▸ **Work task**:
Filter the entries for the word "single". Copy each line that has it.

Stored data entries
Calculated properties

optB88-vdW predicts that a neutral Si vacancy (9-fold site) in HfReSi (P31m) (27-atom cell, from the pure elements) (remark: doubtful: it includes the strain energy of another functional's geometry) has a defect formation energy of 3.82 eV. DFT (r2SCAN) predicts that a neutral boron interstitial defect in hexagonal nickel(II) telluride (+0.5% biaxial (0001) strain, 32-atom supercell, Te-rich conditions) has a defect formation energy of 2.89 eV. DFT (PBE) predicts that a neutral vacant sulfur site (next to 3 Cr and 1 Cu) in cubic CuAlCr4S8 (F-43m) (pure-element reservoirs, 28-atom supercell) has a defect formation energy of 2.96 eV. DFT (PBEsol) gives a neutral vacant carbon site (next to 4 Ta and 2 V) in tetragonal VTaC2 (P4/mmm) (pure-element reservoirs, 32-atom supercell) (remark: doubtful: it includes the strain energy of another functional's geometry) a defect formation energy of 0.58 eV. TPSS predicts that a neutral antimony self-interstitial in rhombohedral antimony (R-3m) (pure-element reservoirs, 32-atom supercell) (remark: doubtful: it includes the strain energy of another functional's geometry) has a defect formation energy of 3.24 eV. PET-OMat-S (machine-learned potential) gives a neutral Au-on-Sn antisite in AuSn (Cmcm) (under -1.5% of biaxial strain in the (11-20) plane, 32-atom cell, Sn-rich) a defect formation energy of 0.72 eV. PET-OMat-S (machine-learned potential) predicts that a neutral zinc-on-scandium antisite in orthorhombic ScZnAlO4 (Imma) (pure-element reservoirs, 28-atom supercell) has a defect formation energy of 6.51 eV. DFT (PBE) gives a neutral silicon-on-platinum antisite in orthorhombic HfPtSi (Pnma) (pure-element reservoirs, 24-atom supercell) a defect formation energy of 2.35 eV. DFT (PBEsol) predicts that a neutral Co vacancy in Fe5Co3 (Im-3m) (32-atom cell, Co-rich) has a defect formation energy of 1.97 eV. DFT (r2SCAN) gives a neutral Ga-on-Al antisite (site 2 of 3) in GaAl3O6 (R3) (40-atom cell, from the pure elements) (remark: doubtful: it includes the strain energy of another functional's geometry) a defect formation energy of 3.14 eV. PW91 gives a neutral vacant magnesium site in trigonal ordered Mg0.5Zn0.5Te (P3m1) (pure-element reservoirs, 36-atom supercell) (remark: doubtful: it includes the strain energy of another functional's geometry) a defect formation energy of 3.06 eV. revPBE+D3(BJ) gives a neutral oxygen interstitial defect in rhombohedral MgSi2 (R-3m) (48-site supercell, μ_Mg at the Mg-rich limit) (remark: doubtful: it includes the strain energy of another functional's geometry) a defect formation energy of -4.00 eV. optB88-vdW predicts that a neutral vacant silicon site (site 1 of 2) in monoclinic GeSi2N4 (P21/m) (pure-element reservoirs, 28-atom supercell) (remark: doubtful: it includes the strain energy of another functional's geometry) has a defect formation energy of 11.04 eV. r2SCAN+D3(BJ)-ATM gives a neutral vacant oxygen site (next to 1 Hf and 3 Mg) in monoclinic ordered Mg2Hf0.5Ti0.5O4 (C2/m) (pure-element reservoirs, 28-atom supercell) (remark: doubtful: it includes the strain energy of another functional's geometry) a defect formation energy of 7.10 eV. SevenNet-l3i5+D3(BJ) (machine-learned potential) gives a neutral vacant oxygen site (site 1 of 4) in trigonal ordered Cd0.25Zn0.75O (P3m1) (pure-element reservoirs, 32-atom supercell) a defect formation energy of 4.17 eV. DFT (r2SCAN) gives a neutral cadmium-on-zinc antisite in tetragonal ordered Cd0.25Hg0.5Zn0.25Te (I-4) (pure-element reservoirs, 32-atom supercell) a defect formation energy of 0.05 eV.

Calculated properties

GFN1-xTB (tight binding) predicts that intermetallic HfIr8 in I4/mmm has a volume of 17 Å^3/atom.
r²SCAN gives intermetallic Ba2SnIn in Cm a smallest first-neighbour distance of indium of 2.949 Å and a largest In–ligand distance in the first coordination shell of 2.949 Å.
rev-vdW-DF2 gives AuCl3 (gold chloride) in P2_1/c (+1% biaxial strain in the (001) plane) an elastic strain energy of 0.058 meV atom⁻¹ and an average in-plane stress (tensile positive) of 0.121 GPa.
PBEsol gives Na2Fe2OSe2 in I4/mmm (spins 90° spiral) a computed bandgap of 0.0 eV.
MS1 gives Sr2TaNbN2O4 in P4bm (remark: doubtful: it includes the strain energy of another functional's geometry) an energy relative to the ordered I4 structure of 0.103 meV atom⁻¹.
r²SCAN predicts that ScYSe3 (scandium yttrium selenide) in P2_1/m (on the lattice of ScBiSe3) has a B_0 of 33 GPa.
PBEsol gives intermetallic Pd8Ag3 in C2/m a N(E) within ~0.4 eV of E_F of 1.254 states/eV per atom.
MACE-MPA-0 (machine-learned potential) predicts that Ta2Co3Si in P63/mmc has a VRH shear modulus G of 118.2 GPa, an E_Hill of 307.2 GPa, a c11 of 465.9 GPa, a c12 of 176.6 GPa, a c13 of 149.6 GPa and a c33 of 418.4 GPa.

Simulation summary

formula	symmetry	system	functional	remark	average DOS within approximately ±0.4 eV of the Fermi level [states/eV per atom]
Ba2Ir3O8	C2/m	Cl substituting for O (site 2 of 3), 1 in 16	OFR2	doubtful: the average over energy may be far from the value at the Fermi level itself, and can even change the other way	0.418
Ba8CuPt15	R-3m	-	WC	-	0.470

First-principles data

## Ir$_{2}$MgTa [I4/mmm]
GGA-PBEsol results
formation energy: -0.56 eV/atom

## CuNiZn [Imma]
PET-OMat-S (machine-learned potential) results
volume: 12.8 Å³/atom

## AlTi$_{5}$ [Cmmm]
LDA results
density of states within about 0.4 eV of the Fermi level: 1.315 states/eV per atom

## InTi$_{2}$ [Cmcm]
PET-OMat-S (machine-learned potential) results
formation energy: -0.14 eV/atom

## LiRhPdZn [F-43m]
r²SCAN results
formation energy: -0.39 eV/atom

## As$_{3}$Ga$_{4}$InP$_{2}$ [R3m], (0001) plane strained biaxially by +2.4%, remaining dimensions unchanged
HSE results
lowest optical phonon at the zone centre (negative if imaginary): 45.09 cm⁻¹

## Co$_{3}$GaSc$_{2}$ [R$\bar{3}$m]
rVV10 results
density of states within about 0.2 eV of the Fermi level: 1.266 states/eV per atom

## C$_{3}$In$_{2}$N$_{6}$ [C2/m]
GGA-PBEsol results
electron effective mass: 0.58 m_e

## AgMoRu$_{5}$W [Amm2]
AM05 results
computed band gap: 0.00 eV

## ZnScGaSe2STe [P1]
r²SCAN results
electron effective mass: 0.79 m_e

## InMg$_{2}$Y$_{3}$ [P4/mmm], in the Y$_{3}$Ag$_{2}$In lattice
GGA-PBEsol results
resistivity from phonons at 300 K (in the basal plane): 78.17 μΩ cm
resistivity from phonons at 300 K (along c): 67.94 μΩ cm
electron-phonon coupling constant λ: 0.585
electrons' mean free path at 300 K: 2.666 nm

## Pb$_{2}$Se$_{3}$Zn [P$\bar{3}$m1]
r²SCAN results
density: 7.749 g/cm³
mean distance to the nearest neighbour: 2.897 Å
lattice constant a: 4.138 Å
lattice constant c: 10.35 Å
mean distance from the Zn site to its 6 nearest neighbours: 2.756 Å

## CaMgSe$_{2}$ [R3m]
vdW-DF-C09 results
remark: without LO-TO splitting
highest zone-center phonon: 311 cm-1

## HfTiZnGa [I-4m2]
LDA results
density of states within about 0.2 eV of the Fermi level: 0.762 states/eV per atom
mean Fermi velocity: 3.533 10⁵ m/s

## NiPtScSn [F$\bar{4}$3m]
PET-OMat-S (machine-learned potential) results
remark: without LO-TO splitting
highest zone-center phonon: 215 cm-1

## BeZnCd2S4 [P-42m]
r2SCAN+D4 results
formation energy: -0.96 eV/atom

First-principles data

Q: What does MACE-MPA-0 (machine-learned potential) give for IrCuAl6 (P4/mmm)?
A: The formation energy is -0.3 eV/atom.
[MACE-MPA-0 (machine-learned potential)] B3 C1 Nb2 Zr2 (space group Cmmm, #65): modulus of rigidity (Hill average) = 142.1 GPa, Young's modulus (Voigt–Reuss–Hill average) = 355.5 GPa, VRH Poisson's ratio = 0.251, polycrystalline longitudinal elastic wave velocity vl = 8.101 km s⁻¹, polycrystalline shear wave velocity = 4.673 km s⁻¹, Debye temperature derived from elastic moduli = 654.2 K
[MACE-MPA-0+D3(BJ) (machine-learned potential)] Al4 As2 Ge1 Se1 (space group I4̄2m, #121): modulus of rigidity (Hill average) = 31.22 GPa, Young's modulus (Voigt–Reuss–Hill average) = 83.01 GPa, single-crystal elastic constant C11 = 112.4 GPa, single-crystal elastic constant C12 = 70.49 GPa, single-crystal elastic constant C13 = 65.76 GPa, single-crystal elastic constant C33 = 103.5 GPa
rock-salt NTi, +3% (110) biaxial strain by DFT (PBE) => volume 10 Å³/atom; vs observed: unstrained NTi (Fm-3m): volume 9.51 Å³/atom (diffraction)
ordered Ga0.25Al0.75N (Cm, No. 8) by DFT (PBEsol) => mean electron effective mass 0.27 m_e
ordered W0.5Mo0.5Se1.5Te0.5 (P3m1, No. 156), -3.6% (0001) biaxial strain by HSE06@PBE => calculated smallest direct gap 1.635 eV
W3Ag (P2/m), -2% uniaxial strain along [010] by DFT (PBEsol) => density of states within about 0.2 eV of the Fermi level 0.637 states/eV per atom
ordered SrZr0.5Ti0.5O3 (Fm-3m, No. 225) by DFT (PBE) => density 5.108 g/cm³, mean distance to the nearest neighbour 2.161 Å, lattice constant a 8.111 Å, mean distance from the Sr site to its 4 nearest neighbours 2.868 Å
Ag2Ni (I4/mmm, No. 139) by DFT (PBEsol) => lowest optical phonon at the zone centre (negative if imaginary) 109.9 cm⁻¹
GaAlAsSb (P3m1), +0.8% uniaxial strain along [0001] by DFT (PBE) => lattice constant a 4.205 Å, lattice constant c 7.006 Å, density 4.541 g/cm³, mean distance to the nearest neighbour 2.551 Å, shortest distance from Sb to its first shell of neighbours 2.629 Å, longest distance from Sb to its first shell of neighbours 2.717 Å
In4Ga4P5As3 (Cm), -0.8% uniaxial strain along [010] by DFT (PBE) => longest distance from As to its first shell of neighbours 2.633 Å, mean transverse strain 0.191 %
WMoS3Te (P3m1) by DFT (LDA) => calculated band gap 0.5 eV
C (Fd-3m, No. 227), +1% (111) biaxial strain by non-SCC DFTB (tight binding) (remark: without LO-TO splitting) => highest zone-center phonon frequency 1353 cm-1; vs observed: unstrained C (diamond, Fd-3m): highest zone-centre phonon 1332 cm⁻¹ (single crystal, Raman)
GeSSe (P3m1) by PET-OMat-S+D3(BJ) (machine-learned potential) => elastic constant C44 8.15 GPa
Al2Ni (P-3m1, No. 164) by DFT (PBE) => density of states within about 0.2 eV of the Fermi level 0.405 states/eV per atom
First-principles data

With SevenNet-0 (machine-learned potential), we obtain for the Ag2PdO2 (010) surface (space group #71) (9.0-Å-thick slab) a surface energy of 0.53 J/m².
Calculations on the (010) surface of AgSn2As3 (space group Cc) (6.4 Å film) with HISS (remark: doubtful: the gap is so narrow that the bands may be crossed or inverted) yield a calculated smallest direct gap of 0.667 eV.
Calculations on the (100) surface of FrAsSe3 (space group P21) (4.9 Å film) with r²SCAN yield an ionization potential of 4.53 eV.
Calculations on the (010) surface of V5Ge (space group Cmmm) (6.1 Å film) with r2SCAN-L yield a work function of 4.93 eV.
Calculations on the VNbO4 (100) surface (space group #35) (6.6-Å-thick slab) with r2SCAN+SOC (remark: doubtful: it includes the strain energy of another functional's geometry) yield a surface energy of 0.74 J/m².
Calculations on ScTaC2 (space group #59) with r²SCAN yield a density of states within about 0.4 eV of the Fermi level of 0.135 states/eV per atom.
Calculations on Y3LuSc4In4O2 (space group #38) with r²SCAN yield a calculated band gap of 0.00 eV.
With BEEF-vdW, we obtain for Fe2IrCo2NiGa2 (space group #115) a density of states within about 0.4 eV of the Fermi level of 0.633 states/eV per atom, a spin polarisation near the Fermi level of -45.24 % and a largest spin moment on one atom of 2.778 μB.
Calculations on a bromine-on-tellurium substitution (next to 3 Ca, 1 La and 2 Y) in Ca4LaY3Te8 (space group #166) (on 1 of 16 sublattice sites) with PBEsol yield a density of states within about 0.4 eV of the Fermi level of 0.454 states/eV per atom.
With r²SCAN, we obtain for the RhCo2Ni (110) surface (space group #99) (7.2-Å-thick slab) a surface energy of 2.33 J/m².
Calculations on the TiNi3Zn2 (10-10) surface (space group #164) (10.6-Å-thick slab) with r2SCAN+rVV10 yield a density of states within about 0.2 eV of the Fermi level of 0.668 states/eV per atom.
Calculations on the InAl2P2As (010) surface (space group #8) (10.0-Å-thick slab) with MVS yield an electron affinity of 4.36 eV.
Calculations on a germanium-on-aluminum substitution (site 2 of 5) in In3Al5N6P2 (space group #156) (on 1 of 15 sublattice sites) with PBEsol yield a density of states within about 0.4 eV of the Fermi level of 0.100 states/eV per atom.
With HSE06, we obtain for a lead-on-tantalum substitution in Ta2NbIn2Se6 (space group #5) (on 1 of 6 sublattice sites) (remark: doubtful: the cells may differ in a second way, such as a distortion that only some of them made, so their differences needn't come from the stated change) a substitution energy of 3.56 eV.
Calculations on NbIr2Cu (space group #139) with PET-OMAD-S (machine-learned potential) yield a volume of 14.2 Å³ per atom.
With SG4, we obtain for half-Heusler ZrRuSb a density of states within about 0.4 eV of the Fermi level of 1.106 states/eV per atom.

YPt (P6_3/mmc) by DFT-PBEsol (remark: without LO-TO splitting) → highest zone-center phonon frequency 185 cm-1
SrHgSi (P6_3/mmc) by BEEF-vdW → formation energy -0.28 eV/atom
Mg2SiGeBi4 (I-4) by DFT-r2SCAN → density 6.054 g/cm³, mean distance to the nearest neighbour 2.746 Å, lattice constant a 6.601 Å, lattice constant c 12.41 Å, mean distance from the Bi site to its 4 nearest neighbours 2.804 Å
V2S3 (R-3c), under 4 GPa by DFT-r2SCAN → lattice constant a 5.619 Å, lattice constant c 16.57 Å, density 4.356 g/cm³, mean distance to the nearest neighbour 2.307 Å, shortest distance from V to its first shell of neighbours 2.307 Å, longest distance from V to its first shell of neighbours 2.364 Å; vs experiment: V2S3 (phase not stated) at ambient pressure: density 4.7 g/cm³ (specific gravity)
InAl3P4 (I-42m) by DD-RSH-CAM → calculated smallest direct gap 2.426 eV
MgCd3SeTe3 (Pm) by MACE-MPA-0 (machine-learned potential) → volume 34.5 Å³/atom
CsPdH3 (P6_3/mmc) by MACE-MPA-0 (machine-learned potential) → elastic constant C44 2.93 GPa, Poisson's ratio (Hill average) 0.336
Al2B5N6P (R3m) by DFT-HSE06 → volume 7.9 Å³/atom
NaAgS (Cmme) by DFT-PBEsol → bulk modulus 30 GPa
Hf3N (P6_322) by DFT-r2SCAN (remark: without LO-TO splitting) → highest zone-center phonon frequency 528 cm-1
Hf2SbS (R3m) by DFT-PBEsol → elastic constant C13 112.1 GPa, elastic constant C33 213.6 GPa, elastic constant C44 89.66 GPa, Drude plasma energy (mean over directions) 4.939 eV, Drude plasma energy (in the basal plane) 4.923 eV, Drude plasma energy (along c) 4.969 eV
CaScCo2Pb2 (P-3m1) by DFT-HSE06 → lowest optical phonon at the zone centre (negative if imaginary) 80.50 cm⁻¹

▸ **Your solution**:
[MACE-MPA-0+D3(BJ) (machine-learned potential)] Al4 As2 Ge1 Se1 (space group I4̄2m, #121): modulus of rigidity (Hill average) = 31.22 GPa, Young's modulus (Voigt–Reuss–Hill average) = 83.01 GPa, single-crystal elastic constant C11 = 112.4 GPa, single-crystal elastic constant C12 = 70.49 GPa, single-crystal elastic constant C13 = 65.76 GPa, single-crystal elastic constant C33 = 103.5 GPa
C (Fd-3m, No. 227), +1% (111) biaxial strain by non-SCC DFTB (tight binding) (remark: without LO-TO splitting) => highest zone-center phonon frequency 1353 cm-1; vs observed: unstrained C (diamond, Fd-3m): highest zone-centre phonon 1332 cm⁻¹ (single crystal, Raman)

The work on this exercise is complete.